The CIA has concluded that the kingdom’s de facto ruler ordered his operatives to kill the 59-year-old Washington Post columnist in October 2018 inside the Saudi consulate in Istanbul, where he was strangled and mutilated.
Saudi Arabia has insisted that bin Salman had no role in the slaughter of the royal insider-turned-outspoken critic, who went to the consulate to pick up papers ahead of his wedding. His remains have not been found.
“It happened under my watch,” the prince said in a PBS “Frontline” documentary — “The Crown Prince of Saudi Arabia” — set to premiere at 8 p.m. Tuesday. “I get all the responsibility, because it happened under my watch.”
The death sparked a global outcry, tarnishing the crown prince’s image and endangering ambitious plans to diversify the economy of the world’s top oil exporter and open up the kingdom’s cloistered society.
Since the killing, bin Salman has not set foot in the United States or Europe.
After initial denials, Riyadh blamed the murder on rogue operatives. The public prosecutor said the then-deputy intelligence chief ordered the repatriation of Khashoggi, but the lead negotiator ordered him killed after discussions for his return collapsed.

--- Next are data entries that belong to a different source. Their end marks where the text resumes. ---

Si 7.513 5.774 14.046
Si -0.206 5.44 14.263
Si 3.696 5.672 14.322
Si 7.476 1.724 14.402
Si -0.141 9.424 14.419
Si -0.17 1.706 14.462
Si 3.682 1.815 14.455
Si 3.716 9.465 14.545
Si 7.554 9.63 14.539
Si 7.322 3.863 15.299
Si -0.119 7.366 15.544
Si 7.523 7.544 15.597
Si -0.155 -0.238 15.843
Si 3.757 -0.093 15.845
Si 3.613 3.807 15.769
Si -0.252 3.614 15.85
Si 3.729 7.476 15.885
Si 7.62 -0.011 16.093
Si 9.073 3.853 16.742
Si 5.625 4.439 16.824
Si 9.483 7.081 16.769
Si 5.773 6.788 16.946
Si 1.687 6.88 16.947
Si 1.782 0.19 17.071
H 1.748 1.686 17.105
Si 1.707 4.38 17.086
Si 5.576 -0.041 17.374
N 9.291 5.422 17.424
Si 9.697 -0.022 17.484
O 8.294 2.736 17.763
O 1.384 7.845 18.263
O 5.31 10.126 18.293
O 6.042 3.935 18.391
N 9.764 7.637 18.423
O 10.284 1.142 18.542
O 6.267 6.972 18.519
O 9.47 10.264 18.495
N 5.644 1.315 18.552
Si 6.912 2.58 18.617
O 1.996 3.729 18.595
Si 9.709 6.006 18.946
Si 1.866 -0.045 19.413
Si 9.377 8.944 19.416
O 11.137 5.448 19.484
Si 4.415 9.937 19.65
Si 1.79 8.385 19.718
O 3.403 8.671 19.66
N 3.556 -0.104 19.83
Si 4.545 1.293 19.934
Si 7.144 7.058 19.87
Si 10.907 1.351 20.037
N 1.091 1.506 20.008
N 7.787 8.664 20.022
O 7.511 2.331 20.105
Si 1.933 3.072 20.07
N 8.484 5.917 20.124
N 1.163 10.002 20.07
N 3.525 2.607 20.633
O 1.341 7.119 20.724
O 7.551 -0.309 20.821
Si 0.44 5.718 20.842
O 10.339 9.042 20.776
O 10.596 0.031 20.912
O 10.224 2.555 20.899
H 6.154 6.804 20.927
O 5.417 9.708 20.898
O 1.352 4.327 21.022
Si 7.026 9.732 21.097
Si 7.168 1.204 21.229
Si -0.137 10.211 21.175
N 5.489 1.343 21.434
H 5.642 4.48 21.596
Si 9.014 5.646 21.726
N 10.735 5.865 22.045
Si 4.408 2.447 22.11
O 8.62 4.149 22.216
Si 9.336 2.701 22.264
N 5.209 4.108 22.444
O 8.112 1.64 22.46
O 8.075 6.675 22.552
O 7.347 9.264 22.628
H 4.53 4.81 22.749
O 0.483 10.384 22.67
H 5.938 4.122 23.175
O 5.622 7.421 23.329
Si 7.219 7.801 23.312
O 3.853 2.091 23.571
O 10.249 2.495 23.571
Si 10.945 6.154 23.733
H 1.03 4.547 23.844
O 10.795 7.735 24.082
Si 0.995 10.899 24.136
O 2.516 -0.05 24.218
N 0.849 5.435 24.3
O 3.22 8.081 24.303
O 9.626 5.518 24.46
O 0.08 0.572 24.657
Si 4.705 7.53 24.669
Si 3.563 1.037 24.833
N 7.785 7.709 24.921
Si 10.502 1.681 24.95
H 7.466 3.978 25.084
N 7.083 4.919 25.113
N 0.874 9.493 25.101
O 4.912 0.288 25.329
O 4.635 6.021 25.317
Si 8.367 6.08 25.319
Si 10.902 8.762 25.344
O 9.774 9.912 25.411
O 9.197 0.925 25.546
Si 2.187 8.503 25.51
N 5.363 8.63 25.8
O 10.969 2.801 25.998
Si 1.339 5.54 25.961
Si 7.043 8.834 26.03
N 7.259 10.554 25.985
O 3.026 1.95 26.058
Si 5.728 5.144 26.178
O 1.798 7.074 26.168
Si 8.887 11.024 26.219
O 2.481 4.462 26.361
Si 5.906 -0.077 26.6
O 2.947 9.395 26.605
O 10.876 7.92 26.717
N 5.097 3.663 26.763
N 8.862 6.153 26.938
Si 3.396 3.267 26.988
N 0.006 5.261 27.014
O 6.469 1.306 27.23
Si 4.43 9.112 27.155
Si -0.393 3.624 27.374
O 6.274 6.057 27.409
Si 10.454 6.515 27.429
O 7.448 8.387 27.538
N 5.075 10.557 27.834
O 9.218 11.033 27.805
Si 6.076 2.74 27.92
Si 7.621 6.802 27.956
O 0.742 2.826 28.177
O 4.336 7.882 28.175
O 7.455 3.428 28.405
O 9.904 3.62 28.354
H 1.208 7.305 28.514
N 3.198 2.962 28.694

A reaction's end (H8N23O54Si154, net moment 1 μB), relaxed in r2SCAN:
239
Lattice="11.5491 0 0 0 11.5491 0 -0.5436 -0.5228 28.8671" pbc="T T T"
O 10.917 7.301 0.183
O 3.307 11.325 0.317
O 0.397 11.354 0.295
Si 10.302 11.428 0.491
Si 2.219 3.544 0.637
Si 9.295 3.849 0.588
O 5.148 6.026 0.59
Si 4.952 11.261 0.608
Si 4.577 7.54 0.654
Si 5.213 3.28 0.804
Si 9.47 7.451 1.018
Si 2.277 7.59 1.015
Si 1.849 11.351 1.114
Si 9.564 1.791 1.818
O 5.561 8.076 1.838
Si 5.469 5.231 2.031
Si 1.8 5.518 2.008
Si 9.553 9.588 1.962
Si 5.493 1.46 2.128
Si 1.845 1.825 2.229
Si 9.364 5.52 2.244
Si 5.54 9.671 2.278
Si 1.821 9.425 2.378
Si 7.586 1.72 3.269
Si 11.361 1.859 3.414
Si 7.378 5.608 3.428
Si 11.407 5.554 3.42
Si 7.617 9.657 3.394
Si 3.648 5.557 3.502
Si 11.341 9.458 3.515
Si 3.704 1.724 3.629
Si 3.694 9.569 3.736
Si 7.496 3.65 4.742
Si 7.495 7.613 4.713
Si 7.584 -0.065 4.828
Si 11.359 7.495 4.809
Si 11.366 11.449 4.79
Si 3.699 3.686 4.916
Si 11.383 3.705 4.861
Si 3.701 7.512 4.871
Si 3.647 11.449 5.055
Si 9.412 7.528 6.138
Si 9.48 -0.105 6.204
Si 1.748 3.684 6.243
Si 5.642 3.674 6.222
Si 9.419 3.703 6.167
Si 1.737 7.533 6.189
Si 5.638 7.555 6.192
Si 5.66 11.428 6.234
Si 1.672 -0.112 6.261
Si 1.711 9.473 7.541
Si 9.449 9.472 7.516
Si 1.725 1.784 7.622
Si 5.626 1.773 7.604
Si 9.458 1.799 7.58
Si 1.747 5.629 7.587
Si 5.65 5.626 7.564
Si 9.424 5.629 7.551
Si 5.617 9.478 7.56
Si 3.68 1.759 8.934
Si 3.699 5.635 8.93
Si 11.358 5.633 8.943
Si 3.649 9.495 8.881
Si 7.541 9.477 8.914
Si 11.361 9.483 8.915
Si 7.538 1.773 8.953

Saud al-Qahtani — a former top royal adviser who Reuters reported gave orders over Skype to the assassins — briefed the hit team on the journalist’s activities before the operation, the prosecutor said.

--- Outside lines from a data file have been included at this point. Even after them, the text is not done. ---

O -6.108 9.407 -3.455
O 0.236 9.454 -3.494
O -3.988 7.636 -3.283
La 0.786 5.768 -3.13
O -10.336 7.739 -3.139
Ca -8.175 2.427 -2.892
Ca -1.851 2.467 -2.875
La -5.591 5.675 -2.935
Ca -1.849 8.66 -2.888
O -9.978 4.047 -2.776
Ca -8.219 8.678 -2.791
O -3.689 10.248 -2.77
O -9.995 10.283 -2.759
O -3.696 4.061 -2.712
Ca -2.453 5.638 -1.488
O -7.024 7.122 -1.526
O -0.662 7.156 -1.548
La -11.371 2.652 -1.307
Ca -8.864 5.516 -1.326
La -5.066 2.55 -1.233
La -11.418 8.806 -1.217
La -5.024 8.808 -1.246
O -0.383 4.561 -0.993
O -6.711 10.733 -0.967
O -6.664 4.571 -0.925
O -0.359 10.854 -0.884
O -10.915 6.359 -0.787
O -4.582 6.377 -0.789
O -9.096 2.496 -0.276
O -2.724 8.781 -0.28
O -9.212 8.705 -0.151
O -2.889 2.411 -0.109
Ni -12.599 0.081 0.013
Ni -6.302 6.216 0.01
Ni 0.004 6.195 -0.034
Ni -6.313 12.39 -0.007
O -3.425 10.022 0.216
O -9.798 3.716 0.272
O -9.88 9.96 0.357
O -3.633 3.571 0.501
O -1.722 6.026 0.739
O -8.009 6.053 0.812
O -5.954 1.595 0.945
O -12.238 1.721 0.971
O -12.259 7.848 0.959
O -5.915 7.874 0.954
La -1.273 3.641 1.24
La -7.547 3.617 1.287
La -7.576 9.835 1.274
Ca -10.114 6.86 1.413
Ca -3.759 6.854 1.376
La -1.22 9.963 1.353
O -11.937 5.244 1.488
O -5.605 5.291 1.522
O -2.613 8.363 2.733
O -8.974 2.091 2.798
O -8.939 8.382 2.786
Ca -10.747 9.966 2.818
Ca -10.771 3.74 2.857
Ca -4.45 3.789 2.886
Ca -4.453 9.938 2.856
La -13.296 6.728 2.958
La -6.974 6.738 3.01
O -8.621 4.706 3.312
O -2.267 4.675 3.266
O -12.814 2.798 3.443
O -6.529 2.928 3.454
O -12.817 9.124 3.451
O -6.535 9.156 3.485
O -11.028 6.777 3.963
O -4.716 6.814 4.007
Ni -1.91 9.299 4.234
O -11.731 5.545 4.483
O -5.406 5.574 4.527
O -14.153 7.647 5.207
O -7.86 7.678 5.229
La -9.486 5.653 5.523
La -3.147 5.685 5.518
O -10.846 7.125 6.998
O -4.532 7.188 7.011
Ca -12.669 5.563 7.106
Ca -6.354 5.56 7.128
O -8.434 6.339 7.727
O -14.745 6.423 7.711

Ni in place of one La atom (Ca16La15Ni9O64, charge -1, atomic moments summing to 1.9 μB), loosely relaxed in r2SCAN:
104
Lattice="-3.8319 6.2121 8.5196 3.8319 6.2121 -8.5196 -12.628 0 0.0088" pbc="T T T"
Ni -8.813 6.191 -8.452
Ni -2.467 6.209 -8.502
O 2.102 5.996 -7.763
O -4.188 6.055 -7.699
O -8.078 5.176 -7.045
O -1.769 5.258 -7.006
Ca -6.356 6.777 -6.993
Ca 0.151 6.813 -7.04
La -3.12 6.726 -5.531
Ni -9.273 7.372 -5.464
O 1.438 4.628 -5.209
O -4.839 4.786 -5.217
O -7.534 6.814 -4.554
O -0.877 6.86 -4.544
Ni -4.439 3.121 -4.258
Ni -4.393 9.301 -4.25
O -1.526 5.596 -4.037
O -7.928 5.51 -3.927
O -10.261 7.68 -3.458
O -6.102 9.453 -3.457
O 0.215 9.468 -3.5
O 0.186 3.197 -3.45
O -6.137 3.278 -3.442
O -4.007 7.656 -3.307
La 0.775 5.696 -3.123
La -5.7 5.725 -3.022
Ca -8.194 8.642 -2.857
Ca -1.854 8.658 -2.871
Ca -8.203 2.411 -2.847
Ca -1.882 2.438 -2.846
O -3.721 4.065 -2.77
O -10.04 3.974 -2.733
O -3.689 10.234 -2.741
O -10.023 10.276 -2.746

Asked by “Frontline” correspondent Martin Smith how the killing could happen without his knowledge, bin Salman said: “We have 20 million people. We have 3 million government employees.”
Smith asked during his December interview whether the killers could have taken private government jets.
“I have officials, ministers to follow things, and they’re responsible. They have the authority to do that,” bin Salman responded.